WAID: A little after, so that would have been the “Barry II” that we were talking about at the time, I suppose. But at that point, we were going to reboot the Legion with Zero Hour, so I knew that all bets were off in terms of Rush and those characters. It also freed up the name “Impulse,” which I believe was the codename of —

WELLS: Kent Shakespeare.

WAID: Kent Shakespeare, yeah.

WELLS: Iris brought Bart back to the 20th Century in the hope that Wally could cure her grandson, but she also wanted Wally to rein in Bart and train him in the use of his powers. Why was that not going to work?

WAID: It was so not going to work because Bart and Wally just hated each other. Wally saw in Impulse all of his own negative characteristics, so it put his teeth on edge.

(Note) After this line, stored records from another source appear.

Ga -0.127 -8.289 -5.729
Te 2.339 -12.356 -5.164
Te 5.944 -10.46 -5.177
Te 2.54 -8.292 -5.155
Te 9.526 -16.795 -5.083
Te 9.456 -12.273 -5.06
Te 6.206 -14.524 -5.032
Zr 3.595 -10.377 -3.47
Te 8.142 -18.677 -1.888
Te 1.346 -14.705 -1.896
Te 8.511 -14.704 -1.87
Te 8.443 -10.176 -1.854
Te 0.986 -6.226 -1.905
Te 4.856 -16.473 -1.777
Te 4.656 -12.46 -1.784
Te 1.244 -10.286 -1.757
Te 4.854 -8.396 -1.782
Ga 3.562 -18.746 -1.227
Ga -0.104 -12.619 -1.208
Ga 7.322 -12.458 -1.197
Ga 3.489 -6.112 -1.217
Zr 0.016 -16.523 -0.113
Zr -0.05 -4.149 -0.136
Zr 7.195 -20.731 -0.023
Zr 7.19 -16.617 -0.027
Zr -0.068 -8.211 0.009
Zr 3.584 -14.596 0.06
Zr 3.573 -10.377 0.125
Zr 7.238 -8.298 0.072
Ga 3.711 -18.501 1.146
Ga 3.705 -6.343 1.149
Ga 0.04 -12.379 1.166
Ga 7.136 -12.443 1.187
Te -1.252 -14.648 1.73
Te 6.242 -18.668 1.833
Te 2.257 -16.42 1.839
Te 5.906 -14.676 1.798
Te 2.577 -12.465 1.83
Te -1.267 -10.196 1.791
Te 5.898 -10.217 1.837
Te 2.283 -8.438 1.804
Te -1.035 -6.188 1.761
Te 1.315 -14.384 5.011
Te -2.302 -12.6 4.987
Te 4.875 -12.625 5.033
Te 1.026 -10.355 4.992
Te -2.304 -8.143 5.026
Te 4.635 -16.629 5.057
Ga 7.243 -16.598 5.643
Zr 0.028 -12.447 6.694
Zr 3.661 -14.608 6.811

One interstitial Zr atom (Ga10Te30Zr11, charge -2), relaxed in r2SCAN+rVV10:
51
Lattice="0 -8.2991 -6.8778 10.7808 -6.2243 0 -3.5936 -10.3738 6.8778" pbc="T T T"
Zr 3.546 -10.384 -6.718
Ga -0.091 -8.334 -5.664
Te 6.195 -14.546 -5.065
Te 2.287 -12.465 -5.059
Te 9.489 -12.296 -5.06
Te 6.017 -10.529 -5.084
Te 9.491 -16.796 -5.036
Te 2.504 -8.18 -5.04
Zr 3.598 -10.374 -3.469
Te 8.13 -18.675 -1.877
Te 1.284 -14.655 -1.909
Te 8.485 -14.679 -1.876
Te 4.688 -12.571 -1.894
Te 1.181 -10.221 -1.852
Te 8.484 -10.178 -1.902
Te 4.907 -8.287 -1.877
Te 1 -6.204 -1.877
Te 4.841 -16.487 -1.83
Ga -0.1 -12.511 -1.25
Ga 7.284 -12.415 -1.273
Ga 3.54 -18.699 -1.176
Ga 3.523 -6.073 -1.205
Zr 3.649 -10.367 -0.215
Zr 0.095 -16.539 -0.056
Zr -0.03 -4.119 -0.064
Zr 7.208 -20.783 -0.031
Zr 7.171 -16.556 -0.027
Zr 3.505 -14.584 0.004
Zr 7.228 -8.332 0.003
Zr -0.057 -8.188 0.015
Ga 0.058 -12.417 1.122
Ga 7.139 -12.417 1.096
Ga 3.671 -6.383 1.145
Ga 3.698 -18.609 1.196
Te 2.606 -12.411 1.728
Te 2.309 -8.524 1.742
Te 6.248 -18.667 1.817
Te 5.891 -14.651 1.77
Te -1.243 -14.633 1.772
Te -1.261 -10.219 1.761
Te 5.85 -10.226 1.783
Te -1.074 -6.176 1.803
Te 2.316 -16.465 1.861
Te 4.676 -16.643 5.012
Te -2.251 -12.591 5.04
Te 1.289 -14.302 5.083
Te 4.861 -12.598 5.061
Te 0.992 -10.414 5.096
Te -2.291 -8.168 5.052
Ga 7.242 -16.626 5.724
Zr 3.659 -14.635 6.802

WELLS: On the other hand, Max [Mercury] and Bart did work out pretty well, even though they didn’t think it was going to. How did you see that relationship?

WAID: We went into the Impulse series not sure who the mentor figure was going to be. And for a long time, I think we were talking about it being Jay, but Jay has his wife, Joan, and I don’t know what they could have brought to the series that wouldn’ t have been Ma and Pa Kent. Making Bart’s mentor Max, somebody who was so dry and so much the opposite of Bart, was too much comic potential to let go.